The report, commissioned by Secretary-General Kofi Annan, says the government's demolition of shantytowns was "carried out in an indiscriminate and unjustified manner, with indifference to human suffering."
"The government should immediately halt any further demolitions of homes and informal businesses and create conditions for sustainable relief and reconstruction for those affected, said the report's executive summary.
The report, written by Anna Kajumulo Tibaijuka, the executive director of the Nairobi-based U.N.-Habitat, breaks the relative silence in the United Nations over President Robert Mugabe's policy of evicting slum dwellers from cities. Western nations have unsuccessfully tried to put the issue on the U.N. Security Council's agenda.
Human rights groups, the Commonwealth, the European Union, Britain and the United States have condemned the action, which has pushed the poor out of the cities in the depth of the Southern Hemisphere's winter.
The government has dismissed the accusations and says the crackdown, officially dubbed "Operation Restore Order," was intended to fight black market trading and other lawlessness in unplanned communities that had sprung up around the country.
But Tibaijuka's report says that regardless of the motive, the end result had enormous consequences and turned out to be a "disastrous venture" based on a set of colonial-era laws used as a tool of segregation and social exclusion.
Tibaijuka wrote that some 700,000 people had lost either their homes or their livelihoods or both as a result of the razing of the shantytowns. An additional 2.4 million people have in one way or another been affected by the demolitions.

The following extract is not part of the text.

Q: What does ML-r²SCAN+rVV10 with HSE06 band edges give for dinickel silicide (101) (Pnma) deposited on antimony trisulfide (100) (Pnma) (remark: this method failed a lab check)?
A: The n-type Schottky barrier height is 0.78 eV.

Q: What does ML-r²SCAN+rVV10 with HSE06 band edges give for P6/mmm CoSn(10-10) on P-421m BaTe3(100) (remark: this method failed a lab check)?
A: The n-type Schottky barrier height is 0.77 eV.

She said immediate measures needed to be taken to bring those responsible to account and compensate people who have lost property and livelihoods.
But she did not put the blame on any individual, saying the government was collectively responsible for the action. Evidence suggested the operation was based on "improper advice" by a few people, she said.

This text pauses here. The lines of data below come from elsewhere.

crystal  method  remark  result
amorphous Te84Ge8Si8  ML-r2SCAN+D3  a learned potential made the glass  predicted gap without tail states 0.97 eV
amorphous Se68Ge25Te7  ML-r2SCAN+D3  a learned potential made the glass  predicted gap without tail states 1.67 eV
amorphous Te59Se22Ge13Sb6  ML-r2SCAN+D3  a learned potential made the glass  predicted gap without tail states 1.06 eV
amorphous Se75Sb11Ge8S6  ML-HSE06  a learned potential made the glass  predicted gap without tail states 1.96 eV
amorphous MgO-SiO2-BaO (molar ratio 59:28:13)  ML-r²SCAN  a learned potential made the glass  predicted energy gap including band tails 3.99 eV
amorphous As86Ta14 oxide  ML-r²SCAN  a learned potential made the glass  predicted energy gap including band tails 3.30 eV
amorphous Mg38Si35La14Ta13 oxide  ML-HSE06  a learned potential made the glass  predicted energy gap including band tails 5.42 eV
amorphous Bi40Se60  ML-r2SCAN+D3  a learned potential made the glass  predicted gap without tail states 1.42 eV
ML-r2SCAN with HSE06 band edges predicts that a zinc atom occupying a lanthanum lattice site (Zn<sub>La</sub>) in FLaO (R-3m) (remark: further charges may be stable) has a (0/1-) CTL above the VBM of 1.5 eV.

# Predictions of a model fitted to DFT for known or invented materials (not first-principles results)

With ML-HSE06 + SOC, we obtain for Hg0.625Mg0.375Se/CdS0.6875Te0.3125 grown on ZnTe(001) (remark: this method failed a lab check) an electron barrier from the first layer into the second of 0.5 eV.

Estimates, from a fitted model

# ML-estimated volume per atom [Å³]; ML-estimated bulk modulus [GPa]; ML-estimated Youngs modulus [GPa]
RbCoGeF5: 15.37, 40.7, 51
CsTa3CuO9: 13.75, 119, 166
Na4P2Cu2Cl6O7: 17.52, 26.2, 33.6
ScPS3: 21.9, 31.1, 46.0
Nb3Sn0.96Ge0.04: 18.44, 160, 116
Hg2B2C10Br2O11: 16.29, 15.5, 20.1
Co2Zn2Ni(SO)2: 13.75, 88, 101
Rb3Er3As4S16: 26.2, 23.2, 32.0
RbMgNiHg2Cl9: 26.1, 18.5, 22.6
Cu2H10C3O14: 9.29, 29.8, 43.0
MgH10CS8: 15.70, 11.9, 14.1
C9SHNF5: 12.21, 10.8, 11.9
Rb3EuTeH3: 29.0, 15.0, 24.8
Al2Ni3B3: 9.63, 197, 244
Cs2MgV4H8O16: 13.03, 29.3, 44.0
Dy2CaGe2 (No. 127): 24.6, 69, 114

The ill-conceived action, the report said, put an additional economic burden on the southern African nation, where more than 70 percent of the population is unemployed and food and fuel are in short supply.

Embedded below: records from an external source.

## C2/c LuNbO4(010) on Fmmm Rb2P3(111)
ML-r2SCAN+rVV10 results
remark: this method failed a lab check
work of separation: 0.36 J/m²

## Al2O3–PtSb interface
ML-r2SCAN meta-GGA results
remark: a learned potential made the glass; this method failed a lab check
effective work function: 4.71 eV

## GaTe monolayer in contact with Re(0001)
ML-r2SCAN+rVV10 with HSE06 band edges results
remark: this method failed a lab check
electron barrier: 0.56 eV

## monoclinic Cs2Mg2SnTe4 (No. 12)
ML-r2SCAN+rVV10 results
mean electron effective mass: 0.45 electron masses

Zimbabwe is saddled with foreign debt of about $4.5 billion and has been seeking a $1 billion loan from South Africa. But Phumzile Mlambo-Ngcuka, South Africa's deputy president, who visited Harare last week, is believed to have refused to bail out Zimbabwe unless Mugabe stopped the demolitions.
Tibaijuka, a Tanzanian professor with a doctorate in agricultural economics, was sent to Zimbabwe by Annan and spent two weeks touring the country, leaving on July 9.
Mugabe, 81, and in power since independence from Britain in 1980, says Zimbabwe is being punished by opponents of his land reform program, in which the government seized white-owned farms to give to landless blacks.
But Zimbabwe's opposition contends the campaign is aimed at breaking up its strongholds among the urban poor and forcing them into rural areas where they can be more easily controlled by chiefs sympathetic to the government.
African members of the Security Council as well as Russia and China have opposed drawing attention to the Zimbabwe crisis, arguing that it was an internal issue rather than one of international peace and security, council members said. Western nations intend to ask Tibaijuka to address the 15-member body as a way of getting the matter on the agenda.